Prince Abdul Aziz, 482ft
Al Salamah, 460ft
Lady Moura, 344ft
Al Said, 340ft
Al Mirqab, 311ft
Kingdom 5KR, 281ft
Golden Odyssey, 265ft
Lady Sarya, 250ft
Al Menwar, 209ft
A Taste of Arab Luxe: Chartering PHOCEA
Itinerary suggestion: Monaco - Portofino - Corsica - Sardinia
Monaco is the ideal place to start a cruise on board a vessel as striking as Phocea. A real "head-turner," the spectacle of Phocea moored in the harbor among the famous sights of Monaco perfectly complements the glamour of the principality. On the first day, a short hop over to Villefranche for the night, taking dinner on the aft deck, is a great way to begin. The combination of superb wines and the chef's finest cuisine on a tranquil evening will provide the perfect way to celebrate this unforgettable experience.
An early start the next day heading east towards Italy provides the ideal opportunity to enjoy the exhilaration of one of the world's best sailing yachts in ultimate comfort. Settle onto Phocea's vast deck spaces to be waited on by her attentive and professional crew as the sails are raised and trimmed by the hydraulic rigging system operated from the bridge. With the chance to stop off at Allassio for lunch and a swim, you will arrive in Portofino just in time to indulge in a sundowner after a thrilling day of sailing. After this, make the most of the evening by kicking back and relaxing in one of the great restaurants in this charming town, or try Santa Margarita, located around the bay from Portofino. Before leaving, it is well worth taking a short trip 'round the headland to visit the small monastery at San Fruttuoso. This stretch of the Tuscany coast is littered with secluded inlets and picturesque ports, such as those of the beautiful Cinque Terre (see article on this region in this issue), which are worth a look.

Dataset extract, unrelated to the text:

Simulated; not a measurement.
{"reaction": "Fe(dmamp)3 → Fe(dmamp)2 + dmamp", "what": "Loss of dmamp from tris(1-dimethylamino-2-methyl-2-propoxo)iron as a radical, in the gas", "ligands": {"dmamp": "1-dimethylamino-2-methyl-2-propoxo"}, "about": "Each species is calculated as one uncharged molecule in vacuum, in its lowest form found, whatever its form in a real solid, liquid or vapour. Molecules are chosen to fill series, and some have never been made.", "series": ["Loss of dmamp from M(dmamp)3 as a radical, in the gas", "Loss of X from FeX3 as a radical, in the gas"], "method": {"program": "The DFT code, in Gaussian basis sets, with all electrons and scalar relativity (X2C).", "structures": "Shapes, conformers and spins were searched with the learned potential OrbMol-v2. The lowest few of each spin were then relaxed in PBE0-D3(BJ), which also gave the harmonic vibrations. That used x2c-TZVPPall on C and H, and the energies' basis on other atoms.", "energies": "Single points on those structures, each with a search for lower electronic states, in x2c-TZVPPall (quadruple zeta from K on) with added diffuse functions, and with no counterpoise correction. Open shells are unrestricted, and so is a singlet where that lowers it. Each species has the spin that is lowest in ωB97M-V, which is the main method. ωB97M(2) is a double hybrid. Its second-order term can fail badly for a partly filled d shell, above all in the first row.", "thermal_terms": "An ideal gas at 1 bar, of rigid rotors with PBE0-D3(BJ)'s unscaled harmonic vibrations. The entropy of modes under about 100 cm⁻¹ is damped by Grimme's formula. Only one conformer counts, so entropies and free energies of floppy molecules are rough. All the methods share these terms, and the spin–orbit shift.", "charges_and_bond_orders": "Intrinsic charges and spin populations come from the DFT code's own form of intrinsic atomic orbitals, and bond orders are Wiberg–Mayer indices in similar orbitals.", "spin_orbit_coupling": "Only degenerate radicals' first-order lowering is counted, from their PBE0 orbitals, or for a free atom from the DFT code's built-in PBE atom."}, "check_against_measurements": "This reaction counts as unchecked, as the check had too few cases like it. On 30 measured transition metals' bond enthalpies (nearly all to F, Cl or methyl, and none of them to Zr or Hf), ωB97M-V is off by a mean of 18 kJ/mol (4.8%), and passes the marks that were set beforehand.", "check_of_the_search": "Of 139 random reactions that were searched again, with 2.5 times the effort and other random starts, 0 of 263 species and 2 of 32 saddles came out over 4 kJ/mol lower. The largest fall in a barrier was 41 kJ/mol (13%). The reaction enthalpies moved by a mean of 0.1 kJ/mol (0.04%). That leaves out 1 whose repeat hadn't ended.", "doubts": ["Some of these results are doubtful; see the notes after them."], "products_less_reactants": {"enthalpy_at_298_K_kJ_per_mol": {"ωB97M-V": 256.0, "PBE0-D3(BJ)": 243.7, "r²SCAN-D4": 261.4, "ωB97M(2)": 264.2}, "agreement": "The 4 values agree on its sign. They span 21 kJ/mol, or 8% of ωB97M-V's.", "its_parts_kJ_per_mol": {"ωB97M-V electronic energy": 268.1, "spin–orbit shift": 0.0, "PBE0-D3(BJ) zero-point energy": -14.1, "heating to 298 K": 1.9}, "PBE0-D3(BJ)_entropy_at_298_K_J_per_mol_K": 228, "ωB97M-V_Gibbs_energy_at_1_bar_kJ_per_mol": {"298 K": 188, "500 K": 140, "700 K": 92}, "D3(BJ)_dispersion's_part_of_PBE0's_value_kJ_per_mol": 40.2}, "the_broken_bond_in_PBE0-D3(BJ)": {"ligand": "dmamp", "binds": "by 1 of its 2 possible donor atoms", "distances_Å": {"Fe–O": 1.828, "Fe–N": 4.315}, "sum_of_those_bonds'_orders": 0.63, "relaxed_force_constant_N_per_m": 279, "ligand's_intrinsic_charge_e": -0.6, "ligand's_Bader_charge_e": -0.63, "electronic_energy_to_part_the_unrelaxed_fragments_kJ_per_mol": 346, "their_relaxation_afterwards_kJ_per_mol": {"the rest": -61, "the ligand": -28}}, "ceilings_on_the_rate": {"method": "A rough ceiling, as no path was searched: the equilibrium constant, times the rate at which the two products would rejoin if every collision of hard spheres 5 Å across did so, and at most kT/h. A barrier to rejoining, a change of spin or the need to line up makes the real rate lower, perhaps by powers of ten. It's the forward rate alone, in the high-pressure limit, so a small molecule at a reactor's pressure can be far slower, and a surface far faster. The rates aren't checked against measurements, and an error of 10 kJ/mol changes one 8-fold at 300 °C. The methods share their entropies, whose error can be tenfold too, and isn't in the spread.", "200 °C": {"log10_of_the_rate_per_s": {"ωB97M-V": -6.5, "PBE0-D3(BJ)": -5.2, "r²SCAN-D4": -7.1, "ωB97M(2)": -7.4}, "spread_across_methods_in_powers_of_ten": 2.3, "in_ωB97M-V": {"set_by": "the products' parting", "ΔH_kJ_per_mol": 255, "log10_of_the_prefactor_of_exp(−ΔH/RT)_per_s": 21.6}}, "300 °C": {"log10_of_the_rate_per_s": {"ωB97M-V": -1.6, "PBE0-D3(BJ)": -0.4, "r²SCAN-D4": -2.1, "ωB97M(2)": -2.3}, "spread_across_methods_in_powers_of_ten": 1.9, "in_ωB97M-V": {"set_by": "the products' parting", "ΔH_kJ_per_mol": 254, "log10_of_the_prefactor_of_exp(−ΔH/RT)_per_s": 21.6}}, "400 °C": {"log10_of_the_rate_per_s": {"ωB97M-V": 1.9, "PBE0-D3(BJ)": 2.9, "r²SCAN-D4": 1.5, "ωB97M(2)": 1.3}, "spread_across_methods_in_powers_of_ten": 1.6, "in_ωB97M-V": {"set_by": "the products' parting", "ΔH_kJ_per_mol": 253, "log10_of_the_prefactor_of_exp(−ΔH/RT)_per_s": 21.5}}}, "species": [{"species": "Fe(dmamp)3", "name": "tris(1-dimethylamino-2-methyl-2-propoxo)iron", "formula": "C18H42FeN3O3", "spin": "sextet", "⟨S²⟩_in_ωB97M-V": 8.76, "spins_tried": ["doublet", "quartet", "sextet"], "electronic_energies_of_other_low_spins_over_this_one_kJ_per_mol": {"quartet": {"ωB97M-V": 54.4, "PBE0-D3(BJ)": 61.0, "r²SCAN-D4": 45.3, "ωB97M(2)": 28.8}}, "starts_relaxed": {"by the learned potential": 82, "by DFT, until clearly higher": 9}, "in_PBE0-D3(BJ)": {"bonds_to_the_centre": [{"ligand": "dmamp", "count": 1, "binds": "by 1 of its 2 possible donor atoms", "distances_Å": {"Fe–O": 1.828, "Fe–N": 4.315}, "sum_of_those_bonds'_orders": 0.63, "relaxed_force_constant_N_per_m": 279, "ligand's_intrinsic_charge_e": -0.6}, {"ligand": "dmamp", "count": 1, "binds": "by 2 of its 2 possible donor atoms", "distances_Å": {"Fe–O": 1.885, "Fe–N": 2.21}, "sum_of_those_bonds'_orders": 0.74, "ligand's_intrinsic_charge_e": -0.56}, {"ligand": "dmamp", "count": 1, "binds": "by 2 of its 2 possible donor atoms", "distances_Å": {"Fe–O": 1.874, "Fe–N": 2.244}, "sum_of_those_bonds'_orders": 0.75, "ligand's_intrinsic_charge_e": -0.55}], "angles_degrees": {"N–Fe–N": [152], "N–Fe–O": [79, 81, 87, 91, 102, 105], "O–Fe–O": [111, 117, 132]}, "centre's_charge_e": {"intrinsic": 1.7, "Bader": 1.8}, "centre's_intrinsic_spin_population": 4.13, "dipole_moment_D": 0.33, "highest_filled_level_eV": -5.92, "orbital_gap_eV": 4.69, "zero_point_energy_kJ_per_mol": 1577.6, "entropy_at_298_K_J_per_mol_K": 818, "strongest_harmonic_infrared_bands_[cm⁻¹,km/mol]": [[636, 123], [1185, 129], [1237, 197], [2936, 233], [3006, 310]], "atoms_Å": "Fe 0.000 0.000 0.000; O 1.533 0.297 -0.950; C 2.437 1.295 -1.313; C 3.685 1.178 -0.442; C 1.830 2.681 -1.139; C 2.860 1.038 -2.768; N 1.792 1.172 -3.746; C 1.853 2.417 -4.476; C 1.723 0.052 -4.655; H 4.099 0.169 -0.508; H 4.455 1.892 -0.744; H 3.431 1.380 0.601; H 1.503 2.813 -0.108; H 0.957 2.803 -1.778; H 2.554 3.464 -1.379; H 3.704 1.696 -3.025; H 3.240 0.014 -2.795; H 0.970 2.519 -5.111; H 2.745 2.484 -5.124; H 1.872 3.262 -3.790; H 1.633 -0.878 -4.095; H 2.608 -0.025 -5.312; H 0.843 0.150 -5.296; O -0.593 -1.774 -0.240; C -0.984 -2.171 -1.515; C -2.188 -3.104 -1.410; C 0.166 -2.915 -2.191; C -1.311 -0.914 -2.373; N -1.561 0.266 -1.543; C -2.855 0.223 -0.871; C -1.449 1.487 -2.332; H -1.926 -3.957 -0.781; H -3.046 -2.605 -0.960; H -2.487 -3.479 -2.392; H 1.058 -2.287 -2.174; H -0.070 -3.173 -3.228; H 0.381 -3.837 -1.647; H -0.445 -0.668 -2.987; H -2.161 -1.097 -3.045; H -2.965 1.120 -0.265; H -3.671 0.167 -1.604; H -2.899 -0.643 -0.214; H -1.533 2.347 -1.667; H -2.246 1.542 -3.086; H -0.478 1.502 -2.828; O -0.680 1.431 1.002; C -0.417 1.600 2.356; C -1.702 1.403 3.163; C 0.081 3.022 2.612; C 0.723 0.636 2.765; N 0.675 -0.638 2.043; C -0.270 -1.585 2.630; C 1.990 -1.267 1.981; H -2.191 0.460 2.924; H -2.401 2.203 2.912; H -1.515 1.437 4.240; H -0.688 3.737 2.315; H 0.312 3.183 3.668; H 0.979 3.223 2.026; H 1.664 1.113 2.483; H 0.748 0.470 3.851; H -0.258 -2.500 2.044; H -0.001 -1.798 3.673; H -1.279 -1.187 2.599; H 2.349 -1.539 2.983; H 1.919 -2.168 1.372; H 2.702 -0.592 1.513"}}, {"species": "Fe(dmamp)2", "name": "bis(1-dimethylamino-2-methyl-2-propoxo)iron", "formula": "C12H28FeN2O2", "spin": "quintet", "⟨S²⟩_in_ωB97M-V": 6.016, "spins_tried": ["singlet", "triplet", "quintet"], "electronic_energies_of_other_low_spins_over_this_one_kJ_per_mol": {"triplet": {"ωB97M-V": 12.9, "PBE0-D3(BJ)": 31.9, "r²SCAN-D4": 5.2, "ωB97M(2)": -18.3}, "broken-symmetry singlet (a mixture of spins, with ⟨S²⟩ = 0.89 in ωB97M-V)": {"ωB97M-V": 64.3, "PBE0-D3(BJ)": 80.1, "r²SCAN-D4": 41.1, "ωB97M(2)": 24.1}}, "starts_relaxed": {"by the learned potential": 74, "by DFT, until clearly higher": 7}, "in_PBE0-D3(BJ)": {"bonds_to_the_centre": [{"ligand": "dmamp", "count": 2, "binds": "by 2 of its 2 possible donor atoms", "distances_Å": {"Fe–O": 1.871, "Fe–N": 2.221}, "sum_of_those_bonds'_orders": 0.68, "ligand's_intrinsic_charge_e": -0.62}], "angles_degrees": {"N–Fe–N": [130], "N–Fe–O": [84, 100], "O–Fe–O": [170]}, "centre's_charge_e": {"intrinsic": 1.24, "Bader": 1.32}, "centre's_intrinsic_spin_population": 3.68, "dipole_moment_D": 2.4, "highest_filled_level_eV": -5.04, "orbital_gap_eV": 4.72, "zero_point_energy_kJ_per_mol": 1049.4, "entropy_at_298_K_J_per_mol_K": 635, "strongest_harmonic_infrared_bands_[cm⁻¹,km/mol]": [[649, 157], [1234, 160], [3006, 178], [3040, 124], [3119, 144]], "atoms_Å": "Fe 0.000 0.000 0.000; O 0.623 1.722 -0.384; C 1.789 2.132 0.248; C 1.786 3.652 0.387; C 3.007 1.721 -0.583; C 1.816 1.546 1.682; N 1.366 0.150 1.745; C 2.454 -0.814 1.603; C 0.642 -0.136 2.976; H 1.766 4.107 -0.604; H 2.670 4.017 0.919; H 0.894 3.975 0.928; H 3.951 1.935 -0.074; H 2.991 2.269 -1.526; H 2.973 0.660 -0.832; H 2.802 1.660 2.153; H 1.104 2.131 2.267; H 3.025 -0.617 0.701; H 2.033 -1.818 1.535; H 3.136 -0.766 2.463; H -0.188 0.561 3.086; H 0.242 -1.149 2.926; H 1.292 -0.050 3.859; O -0.482 -1.805 0.114; C -1.765 -2.146 -0.292; C -1.777 -2.442 -1.794; C -2.220 -3.398 0.453; C -2.737 -1.006 0.102; N -2.190 0.334 -0.148; C -2.520 0.854 -1.471; C -2.622 1.297 0.856; H -1.176 -3.333 -1.983; H -2.786 -2.617 -2.176; H -1.322 -1.627 -2.359; H -1.559 -4.229 0.204; H -3.245 -3.680 0.194; H -2.164 -3.230 1.531; H -3.720 -1.121 -0.375; H -2.885 -1.087 1.181; H -1.981 1.788 -1.631; H -2.226 0.149 -2.244; H -3.600 1.038 -1.564; H -3.708 1.466 0.815; H -2.108 2.243 0.686; H -2.364 0.934 1.850"}}, {"species": "dmamp", "name": "1-dimethylamino-2-methyl-2-propoxyl radical", "formula": "C6H14NO", "smiles": "CN(C)CC(C)(C)[O]", "spin": "doublet", "⟨S²⟩_in_ωB97M-V": 0.758}], "notes_on_the_results": {"doubts": ["The methods disagree on the spin of Fe(dmamp)2: the triplet is lower in ωB97M(2). Every value is for the quintet."]}, "run_times": ["search over shapes, conformers and spins, with the learned potential OrbMol-v2, 3 runs (22 to 67 atoms): 70 to 1,222 s each on 4 vCPUs (AMD EPYC, Intel Xeon).", "PBE0-D3(BJ) relaxations and vibrations, in the DFT code (67 atoms): 19,431 s on 32 vCPUs (Intel Xeon).", "single points in four functionals, with PBE0's charges and bond orders, in the DFT code, 2 runs (67 atoms): 1,103 to 1,406 s each on 32 vCPUs (AMD EPYC, Intel Xeon).", "PBE0-D3(BJ) relaxations and vibrations, in the DFT code (45 atoms): 21,388 s on 16 vCPUs (AMD EPYC).", "single points in four functionals, with PBE0's charges and bond orders, in the DFT code, 3 runs (45 atoms): 1,092 to 2,010 s each on 16 vCPUs (AMD EPYC).", "PBE0-D3(BJ) relaxations and vibrations, in the DFT code (22 atoms): 129 s on 8 vCPUs (AMD EPYC).", "single points in four functionals, with PBE0's charges and bond orders, in the DFT code (22 atoms): 93 s on 8 vCPUs (AMD EPYC).", "PBE0-D3(BJ) single points of the two unrelaxed fragments, in the DFT code (45 atoms): 174 s on 16 vCPUs (Intel Xeon)."]}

From here you can cruise down to the historic island of Elba, where Napoleon was exiled following his defeat. The walled Porto Ferrario is the largest port on the island but for those who seek a more tranquil evening, the island abounds in sheltered bays in which Phocea could stop for a quiet evening offshore. After the long cruise of the previous day, you may wish to spend an extra day in the area, exploring the scenery ashore or taking advantage of Phocea's WaveRunners and water-ski gear. The yacht has an hydraulically operated stern platform allowing for easy access to and from the water after a long snorkel or swim.
From Elba, an overnight cruise around Cap Corse will bring you into the bay of St Florent in time for breakfast while the onward cruise to Calvi passes by a number of small coves that are ideal for Phocea to anchor off while you enjoy a lazy lunch on the upper deck and a dip in the clear Mediterranean waters.
The cruise down from Calvi to Girolata features more excellent bays and beaches, especially those of Nichiareto and Galeria, which are ideal for diving (for certified divers) or snorkeling and exploring the local caves by tender.
Heading south from here you arrive at the port of Ajaccio but you may prefer the more inviting Cacao, a superb little bay on the south side of the gulf, which is frequented by local fishermen who are always game to barter the day's catch with the chef.
The town of Propriano in the Gulf of Valinco may be of interest to those wishing to soak up some local culture while the bay of Compo Moro on the southwestern side is a great location to use Phocea's watersports equipment.
After Propriano, head on to the dramatic natural rock entrance to the port of Bonifacio, overlooked by a hilltop castle, an ever-popular destination on the island of Corsica. Across the strait to Sardinia lie the Isole Maddalena, some of the most beautiful islands in the Western Mediterranean and one of Italy's best-kept secrets.
Leaving the Maddalena and sailing southbound down the stunning coastline, you enter the enchanting splendor of the Costa Smeralda and the world-renowned Porto Cervo, where Phocea will stand out as one of the finest of yachts in this playground of the international jet set. The final choice is yours: to go ashore to soak up the cosmopolitan scene along the portside and in the chic boutiques, or to indulge in a final evening on board, watching the glamorous world go by from the privileged comfort of your own private superyacht.